**Your assignment**.
When you reach the line with "A: The theoretical band gap is 1.93 eV." in the data below, begin printing lines exactly, and stop once the line with "Answer: volume 41.5 Å³ per atom" has been printed.

**Data excerpts**.
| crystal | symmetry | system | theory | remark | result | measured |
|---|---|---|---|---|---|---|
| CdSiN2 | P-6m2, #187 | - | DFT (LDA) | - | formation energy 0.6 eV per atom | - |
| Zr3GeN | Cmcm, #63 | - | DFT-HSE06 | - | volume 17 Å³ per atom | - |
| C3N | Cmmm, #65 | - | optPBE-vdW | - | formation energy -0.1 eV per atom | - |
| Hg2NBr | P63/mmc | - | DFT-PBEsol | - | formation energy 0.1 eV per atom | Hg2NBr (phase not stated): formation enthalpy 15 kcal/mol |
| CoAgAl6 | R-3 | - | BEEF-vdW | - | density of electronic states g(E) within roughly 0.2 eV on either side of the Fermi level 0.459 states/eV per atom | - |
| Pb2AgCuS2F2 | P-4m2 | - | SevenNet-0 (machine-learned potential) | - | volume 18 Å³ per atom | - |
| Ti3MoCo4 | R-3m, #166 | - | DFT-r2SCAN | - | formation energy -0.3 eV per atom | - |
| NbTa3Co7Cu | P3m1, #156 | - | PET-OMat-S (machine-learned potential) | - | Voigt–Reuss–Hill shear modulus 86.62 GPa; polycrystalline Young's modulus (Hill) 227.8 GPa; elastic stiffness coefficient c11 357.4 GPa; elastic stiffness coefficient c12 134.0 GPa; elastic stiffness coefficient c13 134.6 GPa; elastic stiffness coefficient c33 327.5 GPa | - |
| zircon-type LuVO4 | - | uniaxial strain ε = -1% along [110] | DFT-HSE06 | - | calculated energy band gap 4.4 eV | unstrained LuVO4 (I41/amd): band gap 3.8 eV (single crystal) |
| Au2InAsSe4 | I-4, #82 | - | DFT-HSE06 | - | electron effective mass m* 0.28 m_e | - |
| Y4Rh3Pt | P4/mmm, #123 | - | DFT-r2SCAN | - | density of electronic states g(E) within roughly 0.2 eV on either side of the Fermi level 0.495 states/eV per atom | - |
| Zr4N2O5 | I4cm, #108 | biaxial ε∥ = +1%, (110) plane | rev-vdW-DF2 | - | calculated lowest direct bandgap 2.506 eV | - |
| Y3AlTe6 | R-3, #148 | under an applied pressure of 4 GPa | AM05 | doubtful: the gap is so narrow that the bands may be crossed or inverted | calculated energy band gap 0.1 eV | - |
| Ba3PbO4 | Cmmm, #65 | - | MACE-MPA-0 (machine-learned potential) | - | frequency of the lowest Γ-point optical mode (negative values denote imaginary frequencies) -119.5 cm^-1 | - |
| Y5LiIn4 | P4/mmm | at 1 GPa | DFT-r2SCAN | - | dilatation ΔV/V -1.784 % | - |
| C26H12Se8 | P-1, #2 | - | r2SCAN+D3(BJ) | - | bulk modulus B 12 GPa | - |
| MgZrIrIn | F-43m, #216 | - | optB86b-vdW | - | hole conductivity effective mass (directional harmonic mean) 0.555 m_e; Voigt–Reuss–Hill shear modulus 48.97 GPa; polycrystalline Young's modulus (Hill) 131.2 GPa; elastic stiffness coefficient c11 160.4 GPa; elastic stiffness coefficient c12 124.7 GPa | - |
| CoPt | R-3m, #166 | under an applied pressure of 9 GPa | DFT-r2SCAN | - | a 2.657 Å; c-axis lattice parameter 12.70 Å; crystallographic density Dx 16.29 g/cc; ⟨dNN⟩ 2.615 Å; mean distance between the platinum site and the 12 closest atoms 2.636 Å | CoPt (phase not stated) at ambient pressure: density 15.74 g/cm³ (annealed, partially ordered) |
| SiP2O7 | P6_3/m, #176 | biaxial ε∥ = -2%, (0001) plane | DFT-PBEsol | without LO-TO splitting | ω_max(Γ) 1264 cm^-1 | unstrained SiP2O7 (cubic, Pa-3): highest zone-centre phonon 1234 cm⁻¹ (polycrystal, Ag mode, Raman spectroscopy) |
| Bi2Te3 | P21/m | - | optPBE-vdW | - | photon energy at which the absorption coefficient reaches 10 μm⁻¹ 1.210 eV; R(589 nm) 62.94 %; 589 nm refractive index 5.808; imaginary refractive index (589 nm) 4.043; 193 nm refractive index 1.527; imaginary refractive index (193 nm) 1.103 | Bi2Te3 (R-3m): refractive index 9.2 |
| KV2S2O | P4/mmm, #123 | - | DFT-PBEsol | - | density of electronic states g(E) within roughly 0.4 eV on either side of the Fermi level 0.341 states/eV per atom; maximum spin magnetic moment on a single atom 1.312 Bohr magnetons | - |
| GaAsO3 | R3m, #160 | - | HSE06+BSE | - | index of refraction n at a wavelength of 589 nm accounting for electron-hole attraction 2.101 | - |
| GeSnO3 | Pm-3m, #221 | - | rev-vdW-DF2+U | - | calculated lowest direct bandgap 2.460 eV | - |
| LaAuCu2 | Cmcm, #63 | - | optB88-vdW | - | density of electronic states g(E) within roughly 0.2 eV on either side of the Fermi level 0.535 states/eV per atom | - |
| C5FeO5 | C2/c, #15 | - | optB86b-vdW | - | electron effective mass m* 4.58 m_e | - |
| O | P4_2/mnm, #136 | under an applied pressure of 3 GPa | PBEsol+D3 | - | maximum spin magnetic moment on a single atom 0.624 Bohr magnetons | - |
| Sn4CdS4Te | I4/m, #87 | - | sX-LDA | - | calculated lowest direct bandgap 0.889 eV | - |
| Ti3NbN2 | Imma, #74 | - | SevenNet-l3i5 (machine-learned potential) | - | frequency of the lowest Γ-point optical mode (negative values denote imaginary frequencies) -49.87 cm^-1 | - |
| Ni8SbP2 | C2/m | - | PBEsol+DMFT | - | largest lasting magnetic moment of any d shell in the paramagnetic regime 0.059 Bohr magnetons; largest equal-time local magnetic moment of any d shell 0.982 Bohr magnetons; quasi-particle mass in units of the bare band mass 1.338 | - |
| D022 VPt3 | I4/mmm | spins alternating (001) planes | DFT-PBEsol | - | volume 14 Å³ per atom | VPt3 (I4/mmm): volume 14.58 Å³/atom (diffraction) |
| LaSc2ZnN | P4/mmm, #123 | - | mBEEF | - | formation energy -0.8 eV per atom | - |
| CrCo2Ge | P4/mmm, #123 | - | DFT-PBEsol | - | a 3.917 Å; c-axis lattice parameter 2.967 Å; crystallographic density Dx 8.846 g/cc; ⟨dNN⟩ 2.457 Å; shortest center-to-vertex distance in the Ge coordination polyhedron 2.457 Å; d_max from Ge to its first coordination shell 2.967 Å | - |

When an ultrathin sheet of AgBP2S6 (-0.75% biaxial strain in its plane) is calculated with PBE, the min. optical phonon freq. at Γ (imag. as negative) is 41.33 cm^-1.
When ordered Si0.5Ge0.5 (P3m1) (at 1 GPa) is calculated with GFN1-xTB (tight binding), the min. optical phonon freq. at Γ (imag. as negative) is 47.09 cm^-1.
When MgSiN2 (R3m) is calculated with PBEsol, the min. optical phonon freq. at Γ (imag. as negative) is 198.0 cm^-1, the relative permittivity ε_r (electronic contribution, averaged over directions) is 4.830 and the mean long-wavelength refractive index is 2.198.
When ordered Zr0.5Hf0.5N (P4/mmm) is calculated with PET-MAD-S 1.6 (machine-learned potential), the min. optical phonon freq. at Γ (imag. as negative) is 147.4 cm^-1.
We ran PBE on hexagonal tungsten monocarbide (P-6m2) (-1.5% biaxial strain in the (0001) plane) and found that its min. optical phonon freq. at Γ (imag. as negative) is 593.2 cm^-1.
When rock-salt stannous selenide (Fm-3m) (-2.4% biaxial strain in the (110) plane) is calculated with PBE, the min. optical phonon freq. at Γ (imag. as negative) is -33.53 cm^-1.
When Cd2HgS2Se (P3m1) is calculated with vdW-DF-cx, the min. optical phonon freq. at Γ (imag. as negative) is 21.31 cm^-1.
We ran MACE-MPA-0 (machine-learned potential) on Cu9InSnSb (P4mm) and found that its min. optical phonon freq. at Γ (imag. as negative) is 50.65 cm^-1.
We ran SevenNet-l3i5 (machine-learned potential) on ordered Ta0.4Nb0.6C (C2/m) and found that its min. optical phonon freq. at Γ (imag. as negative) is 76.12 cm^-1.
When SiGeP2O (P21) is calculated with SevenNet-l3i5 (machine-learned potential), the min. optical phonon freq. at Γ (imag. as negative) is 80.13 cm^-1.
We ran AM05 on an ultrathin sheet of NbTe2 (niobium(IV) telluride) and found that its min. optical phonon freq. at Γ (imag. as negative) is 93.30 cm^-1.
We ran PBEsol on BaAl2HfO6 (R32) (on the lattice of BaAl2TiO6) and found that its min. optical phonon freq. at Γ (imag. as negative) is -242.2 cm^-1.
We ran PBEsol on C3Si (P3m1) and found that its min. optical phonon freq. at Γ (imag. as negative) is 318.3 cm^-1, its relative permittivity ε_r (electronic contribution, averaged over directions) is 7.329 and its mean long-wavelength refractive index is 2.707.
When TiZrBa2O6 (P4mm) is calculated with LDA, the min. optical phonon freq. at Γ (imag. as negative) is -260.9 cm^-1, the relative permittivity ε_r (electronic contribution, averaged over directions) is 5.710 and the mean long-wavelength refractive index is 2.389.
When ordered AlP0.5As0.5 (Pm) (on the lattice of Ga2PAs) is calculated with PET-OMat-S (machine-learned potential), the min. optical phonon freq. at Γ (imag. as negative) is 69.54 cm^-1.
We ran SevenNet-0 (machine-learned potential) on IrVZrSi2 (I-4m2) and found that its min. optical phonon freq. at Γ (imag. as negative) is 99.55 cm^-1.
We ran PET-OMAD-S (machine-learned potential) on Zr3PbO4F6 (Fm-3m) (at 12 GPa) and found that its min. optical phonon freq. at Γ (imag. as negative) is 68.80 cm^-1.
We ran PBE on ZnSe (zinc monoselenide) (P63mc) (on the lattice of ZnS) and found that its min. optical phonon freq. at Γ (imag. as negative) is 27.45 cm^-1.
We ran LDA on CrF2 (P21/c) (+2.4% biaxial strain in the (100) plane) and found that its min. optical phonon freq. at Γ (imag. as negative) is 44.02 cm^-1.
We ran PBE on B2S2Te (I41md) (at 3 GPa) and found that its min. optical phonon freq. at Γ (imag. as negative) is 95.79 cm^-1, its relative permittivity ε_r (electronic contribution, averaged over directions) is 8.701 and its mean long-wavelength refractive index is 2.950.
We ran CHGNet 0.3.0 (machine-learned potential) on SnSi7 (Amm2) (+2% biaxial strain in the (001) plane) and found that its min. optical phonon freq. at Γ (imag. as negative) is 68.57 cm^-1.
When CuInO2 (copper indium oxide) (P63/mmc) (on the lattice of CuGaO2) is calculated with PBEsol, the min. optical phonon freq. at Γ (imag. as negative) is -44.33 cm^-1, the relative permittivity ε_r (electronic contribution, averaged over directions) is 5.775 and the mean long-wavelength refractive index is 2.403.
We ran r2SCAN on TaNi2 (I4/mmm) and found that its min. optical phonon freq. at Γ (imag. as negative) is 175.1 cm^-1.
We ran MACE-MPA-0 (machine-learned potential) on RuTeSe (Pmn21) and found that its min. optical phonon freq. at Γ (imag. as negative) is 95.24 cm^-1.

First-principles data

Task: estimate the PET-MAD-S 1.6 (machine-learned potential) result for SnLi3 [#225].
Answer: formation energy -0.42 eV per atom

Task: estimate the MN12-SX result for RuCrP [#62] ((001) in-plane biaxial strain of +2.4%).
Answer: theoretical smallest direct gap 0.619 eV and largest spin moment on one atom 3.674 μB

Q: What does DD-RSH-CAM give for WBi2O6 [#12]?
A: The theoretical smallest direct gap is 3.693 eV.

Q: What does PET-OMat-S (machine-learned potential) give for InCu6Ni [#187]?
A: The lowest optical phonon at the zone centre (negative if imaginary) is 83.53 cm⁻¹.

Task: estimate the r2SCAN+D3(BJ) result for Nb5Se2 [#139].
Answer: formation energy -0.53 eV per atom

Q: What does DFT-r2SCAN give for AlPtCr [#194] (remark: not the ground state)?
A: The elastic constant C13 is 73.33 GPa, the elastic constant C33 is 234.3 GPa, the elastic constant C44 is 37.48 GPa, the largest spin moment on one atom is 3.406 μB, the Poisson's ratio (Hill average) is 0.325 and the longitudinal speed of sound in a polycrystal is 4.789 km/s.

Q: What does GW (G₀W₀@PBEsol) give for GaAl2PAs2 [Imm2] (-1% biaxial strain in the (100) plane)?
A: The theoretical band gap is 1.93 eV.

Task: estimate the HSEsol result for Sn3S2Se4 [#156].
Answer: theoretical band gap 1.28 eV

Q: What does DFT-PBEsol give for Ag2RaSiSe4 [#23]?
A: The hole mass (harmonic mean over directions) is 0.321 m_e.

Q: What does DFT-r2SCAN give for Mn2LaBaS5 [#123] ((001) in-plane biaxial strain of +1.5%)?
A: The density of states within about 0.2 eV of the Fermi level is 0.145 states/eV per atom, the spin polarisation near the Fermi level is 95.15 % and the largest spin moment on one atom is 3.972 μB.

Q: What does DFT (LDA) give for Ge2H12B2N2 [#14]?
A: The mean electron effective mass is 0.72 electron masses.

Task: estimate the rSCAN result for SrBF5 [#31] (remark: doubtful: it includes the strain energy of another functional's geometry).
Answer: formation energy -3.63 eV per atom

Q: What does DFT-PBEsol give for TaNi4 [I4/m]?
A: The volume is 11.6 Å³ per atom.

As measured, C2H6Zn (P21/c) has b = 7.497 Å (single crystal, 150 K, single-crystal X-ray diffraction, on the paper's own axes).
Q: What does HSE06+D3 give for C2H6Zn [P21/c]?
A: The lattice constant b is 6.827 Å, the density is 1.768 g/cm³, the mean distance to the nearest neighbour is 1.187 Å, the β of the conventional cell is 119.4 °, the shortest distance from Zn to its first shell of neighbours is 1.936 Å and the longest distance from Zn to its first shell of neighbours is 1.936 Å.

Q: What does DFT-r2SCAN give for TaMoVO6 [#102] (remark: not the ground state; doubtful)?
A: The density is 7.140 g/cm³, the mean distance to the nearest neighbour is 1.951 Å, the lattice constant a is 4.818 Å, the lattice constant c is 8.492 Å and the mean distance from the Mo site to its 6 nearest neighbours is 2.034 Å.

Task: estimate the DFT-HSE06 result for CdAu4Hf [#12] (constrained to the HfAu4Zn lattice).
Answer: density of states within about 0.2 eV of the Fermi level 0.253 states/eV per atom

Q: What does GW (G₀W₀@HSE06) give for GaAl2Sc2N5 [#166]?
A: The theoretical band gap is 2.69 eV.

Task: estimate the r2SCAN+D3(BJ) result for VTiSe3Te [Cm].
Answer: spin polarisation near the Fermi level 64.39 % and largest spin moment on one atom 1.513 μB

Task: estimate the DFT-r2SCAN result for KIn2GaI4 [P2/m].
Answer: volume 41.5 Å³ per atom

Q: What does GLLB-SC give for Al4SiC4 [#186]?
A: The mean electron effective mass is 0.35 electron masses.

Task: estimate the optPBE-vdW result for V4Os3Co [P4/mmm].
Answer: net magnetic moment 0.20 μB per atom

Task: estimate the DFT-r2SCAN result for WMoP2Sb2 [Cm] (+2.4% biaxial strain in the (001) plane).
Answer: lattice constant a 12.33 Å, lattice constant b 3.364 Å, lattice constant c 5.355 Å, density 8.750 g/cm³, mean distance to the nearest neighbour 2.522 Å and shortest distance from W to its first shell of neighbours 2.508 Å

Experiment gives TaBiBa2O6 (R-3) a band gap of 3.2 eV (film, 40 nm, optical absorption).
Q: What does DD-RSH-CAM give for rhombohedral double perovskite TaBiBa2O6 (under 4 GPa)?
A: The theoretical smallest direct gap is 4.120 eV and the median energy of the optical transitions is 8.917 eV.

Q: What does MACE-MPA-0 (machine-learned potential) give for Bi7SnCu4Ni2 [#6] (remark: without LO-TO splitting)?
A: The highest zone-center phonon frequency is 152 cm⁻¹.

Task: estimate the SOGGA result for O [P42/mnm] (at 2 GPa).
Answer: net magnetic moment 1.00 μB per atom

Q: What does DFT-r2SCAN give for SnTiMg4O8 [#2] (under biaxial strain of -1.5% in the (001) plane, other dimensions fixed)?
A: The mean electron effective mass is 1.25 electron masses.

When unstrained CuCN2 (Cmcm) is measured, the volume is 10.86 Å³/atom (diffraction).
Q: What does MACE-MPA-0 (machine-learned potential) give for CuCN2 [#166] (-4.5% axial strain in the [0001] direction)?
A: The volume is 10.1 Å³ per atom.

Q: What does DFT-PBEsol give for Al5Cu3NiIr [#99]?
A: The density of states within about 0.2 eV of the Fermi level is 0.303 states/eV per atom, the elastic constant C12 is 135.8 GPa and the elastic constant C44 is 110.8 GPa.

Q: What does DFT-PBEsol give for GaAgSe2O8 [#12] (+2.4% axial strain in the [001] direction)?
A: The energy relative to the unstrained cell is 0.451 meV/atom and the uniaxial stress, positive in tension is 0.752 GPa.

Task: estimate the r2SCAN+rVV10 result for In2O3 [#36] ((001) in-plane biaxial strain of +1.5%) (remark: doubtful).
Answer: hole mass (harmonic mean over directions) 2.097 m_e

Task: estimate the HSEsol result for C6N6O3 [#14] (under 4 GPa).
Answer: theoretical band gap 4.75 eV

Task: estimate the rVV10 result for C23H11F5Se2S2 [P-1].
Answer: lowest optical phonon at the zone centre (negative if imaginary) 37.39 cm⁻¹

**Result of this task**.
A: The theoretical band gap is 1.93 eV.

Task: estimate the HSEsol result for Sn3S2Se4 [#156].
Answer: theoretical band gap 1.28 eV

Q: What does DFT-PBEsol give for Ag2RaSiSe4 [#23]?
A: The hole mass (harmonic mean over directions) is 0.321 m_e.

Q: What does DFT-r2SCAN give for Mn2LaBaS5 [#123] ((001) in-plane biaxial strain of +1.5%)?
A: The density of states within about 0.2 eV of the Fermi level is 0.145 states/eV per atom, the spin polarisation near the Fermi level is 95.15 % and the largest spin moment on one atom is 3.972 μB.

Q: What does DFT (LDA) give for Ge2H12B2N2 [#14]?
A: The mean electron effective mass is 0.72 electron masses.

Task: estimate the rSCAN result for SrBF5 [#31] (remark: doubtful: it includes the strain energy of another functional's geometry).
Answer: formation energy -3.63 eV per atom

Q: What does DFT-PBEsol give for TaNi4 [I4/m]?
A: The volume is 11.6 Å³ per atom.

As measured, C2H6Zn (P21/c) has b = 7.497 Å (single crystal, 150 K, single-crystal X-ray diffraction, on the paper's own axes).
Q: What does HSE06+D3 give for C2H6Zn [P21/c]?
A: The lattice constant b is 6.827 Å, the density is 1.768 g/cm³, the mean distance to the nearest neighbour is 1.187 Å, the β of the conventional cell is 119.4 °, the shortest distance from Zn to its first shell of neighbours is 1.936 Å and the longest distance from Zn to its first shell of neighbours is 1.936 Å.

Q: What does DFT-r2SCAN give for TaMoVO6 [#102] (remark: not the ground state; doubtful)?
A: The density is 7.140 g/cm³, the mean distance to the nearest neighbour is 1.951 Å, the lattice constant a is 4.818 Å, the lattice constant c is 8.492 Å and the mean distance from the Mo site to its 6 nearest neighbours is 2.034 Å.

Task: estimate the DFT-HSE06 result for CdAu4Hf [#12] (constrained to the HfAu4Zn lattice).
Answer: density of states within about 0.2 eV of the Fermi level 0.253 states/eV per atom

Q: What does GW (G₀W₀@HSE06) give for GaAl2Sc2N5 [#166]?
A: The theoretical band gap is 2.69 eV.

Task: estimate the r2SCAN+D3(BJ) result for VTiSe3Te [Cm].
Answer: spin polarisation near the Fermi level 64.39 % and largest spin moment on one atom 1.513 μB

Task: estimate the DFT-r2SCAN result for KIn2GaI4 [P2/m].
Answer: volume 41.5 Å³ per atom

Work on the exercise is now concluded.